List of questions where "I don't get it" is growing as exam approaches :down: .( A bit disappointed about the Flash Quiz because there are no reliable set of questions to practice on which cover all the AIMS and since you are best teacher I have come across your questions would have really helped practice better .)
Anyway will attempt some of your 2007 questions.
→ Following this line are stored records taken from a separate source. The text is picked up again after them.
Computed values

DFT (r2SCAN) run on PbGeSi14 (space group P-4m2) finished: ΔE_f = 0.1 eV atom⁻¹
DFT (LDA) run on zinc-blende HfC finished: ΔE_f = -0.3 eV atom⁻¹; vs expt.: HfC (fcc metal sublattice, Fm-3m): formation enthalpy -208 kJ/mol, or -1.08 eV/atom (298 K)
DFT (PBE) run on hexagonal Ag₆BSi₂ (space group P-62m) finished: ΔE_f = 0.4 eV atom⁻¹
MACE-MPA-0 (machine-learned potential) run on orthorhombic PbHg₂SeTe₂ (space group Imm2) finished: ΔE_f = -0.2 eV atom⁻¹
MACE-MPA-0 (machine-learned potential) run on Zn4ZrN2As2 (space group P4/mmm) finished: ΔE_f = -0.3 eV atom⁻¹
PET-OMat-S (machine-learned potential) run on Al3Zn (space group Pm-3m) finished: ΔE_f = 0.0 eV atom⁻¹
PET-OMat-S (machine-learned potential) run on monoclinic NbAs₂ (space group C2/m) finished: ΔE_f = -0.5 eV atom⁻¹
MACE-MPA-0 (machine-learned potential) run on Hf2ZrGeO8 (space group I-42m) finished: ΔE_f = -3.2 eV atom⁻¹
SevenNet-l3i5 (machine-learned potential) run on MoAg (space group Cmme) (remark: doubtful: it relaxed to a cell whose proportions differ from the given one's by over 8%) finished: ΔE_f = 0.2 eV atom⁻¹
DFT (PBE) run on hexagonal HfNbN₂ (space group P-6m2) finished: ΔE_f = -1.4 eV atom⁻¹
DFT (r2SCAN) run on trigonal Rb₂AgI₃ (space group P-3m1) finished: ΔE_f = -1.3 eV atom⁻¹
PET-OMat-S (machine-learned potential) run on Cu5AuSn2 (space group Amm2) finished: ΔE_f = 0.0 eV atom⁻¹
DFT (PBEsol) run on ZrMoTe8 (space group P422) finished: ΔE_f = -0.4 eV atom⁻¹
DFT (PBE) run on trigonal GeSi₄C₅ (space group P3m1) finished: ΔE_f = -0.1 eV atom⁻¹
DFT (r2SCAN) run on monoclinic CoPtNi₂Si₄ (space group Pm) (remark: doubtful: it includes the strain energy of another functional's geometry) finished: ΔE_f = -0.5 eV atom⁻¹
DFT (PBEsol) run on zinc-blende SnGe finished: ΔE_f = 0.0 eV atom⁻¹
DFT (PBE) run on monoclinic VMoTe₄ (space group P2/m) (remark: doubtful: it includes the strain energy of another functional's geometry) finished: ΔE_f = -0.2 eV atom⁻¹
DFT (PBEsol) run on tetragonal PbSn₄S₂Te₃ (space group I4mm) finished: ΔE_f = -0.3 eV atom⁻¹
PET-OMat-S (machine-learned potential) run on monoclinic MgZn₃S₄ (space group Pm) finished: ΔE_f = -1.0 eV atom⁻¹
MACE-MPA-0 (machine-learned potential) run on monoclinic Pb₂HgZnS₄ (space group Cm) finished: ΔE_f = -0.4 eV atom⁻¹
DFT (PBEsol) run on tetragonal ZrHfSe₄ (space group P-4m2) finished: ΔE_f = -1.1 eV atom⁻¹
DFT (PBEsol) run on rhombohedral Mg₂Zn₃Se₅ (space group R3m) finished: ΔE_f = -0.9 eV atom⁻¹
PBE+D3(BJ) run on CaPbF4 (space group P4/nmm) finished: ΔE_f = -3.0 eV atom⁻¹
DFT (PBE) run on cubic GaAlSb₂ (space group F-43m) finished: ΔE_f = -0.2 eV atom⁻¹
DFT (PBEsol) run on Mg8S5Se3 (space group P3m1) finished: ΔE_f = -1.3 eV atom⁻¹
DFT (LDA) run on PtAgIn4 (space group P4/mmm) (remark: doubtful: it includes the strain energy of another functional's geometry) finished: ΔE_f = -0.1 eV atom⁻¹
DFT (LDA) run on monoclinic Ta₂Mo₂S₅Se₃ (space group Pm) (remark: doubtful: it includes the strain energy of another functional's geometry) finished: ΔE_f = -1.1 eV atom⁻¹
DFT (PBE) run on beta-MnB, spins ferromagnetic finished: ΔE_f = -0.5 eV atom⁻¹; vs expt.: MnB (orthorhombic, Pnma): formation enthalpy -75.3 kJ/mol, or -0.39 eV/atom (298.15 K)
DFT (PBE) run on tetragonal Sn₂GeSiO₈ (space group I-4) finished: ΔE_f = -1.7 eV atom⁻¹
DFT (r2SCAN) run on BaCaZr2O6 (space group P4/mmm) finished: ΔE_f = -3.5 eV atom⁻¹
SCAN run on orthorhombic ScFePd (space group Imma) (remark: doubtful: it includes the strain energy of another functional's geometry) finished: ΔE_f = -0.5 eV atom⁻¹
AM05 run on trigonal LaYO₃ (space group P-3m1) (remark: doubtful: it includes the strain energy of another functional's geometry) finished: ΔE_f = -3.6 eV atom⁻¹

I did not understand this question in 2007 FRM practice exam .It's from Hull and i am supposed to know it and i don't .I understand it is a Var calculation and the square root rule has been used but why duration?

Hong Kong Shanghi Bank has entered into a repurchase agreement with a client where
the client will sell a 10-year US treasury bond to the bank and repurchase it in 10 days.
The bond has a notional value of USD 10m, trades at par with the yield volatility for a 10-
year US treasury 0.074%. The swap’s maximum potential exposure at a 99% confidence
level is closest to:
a. USD 320,000
b. USD 380,000
c. USD 550,000
d. USD 1,200,000
CORRECT: B
The approximate duration for a 10 year bond is 7.0. The volatility of the swap value over
10 years is calculated as follows:
σ(V) = [market_value * duration * yield volatility *(10)0.5]
= 10,000,000 * 7.0 * 0.00074 * 3.16 = 163,806.
To get the 99% confidence interval, we multiply σ(V) by 2.33, which gives approximately
$380,000.

Reference: John Hull, Options, Futures, and Other Derivatives, 6th ed. Chapter 7.

Regards
Ravi
 

David Harper CFA FRM

David Harper CFA FRM
Staff member
Subscriber
Hi Ravi,

("A bit disappointed about the Flash Quiz..." I agree and apologize. I didn't meet that goal, that i set. Thanks for stating your disappointment so nicely)

This is another flawed question.

First, we don't say the approximate duration of a bond is 7.0 precisely because, per the assigned Tuckman, duration varies with yield. The bond here is par, so we do know coupon = yield. Given that, this highest duration here is 9+ for a lower yield/lower coupon bond and could go down to 6 or less for high yield/high coupon. Ceteris paribus, higher yield implies lower duration.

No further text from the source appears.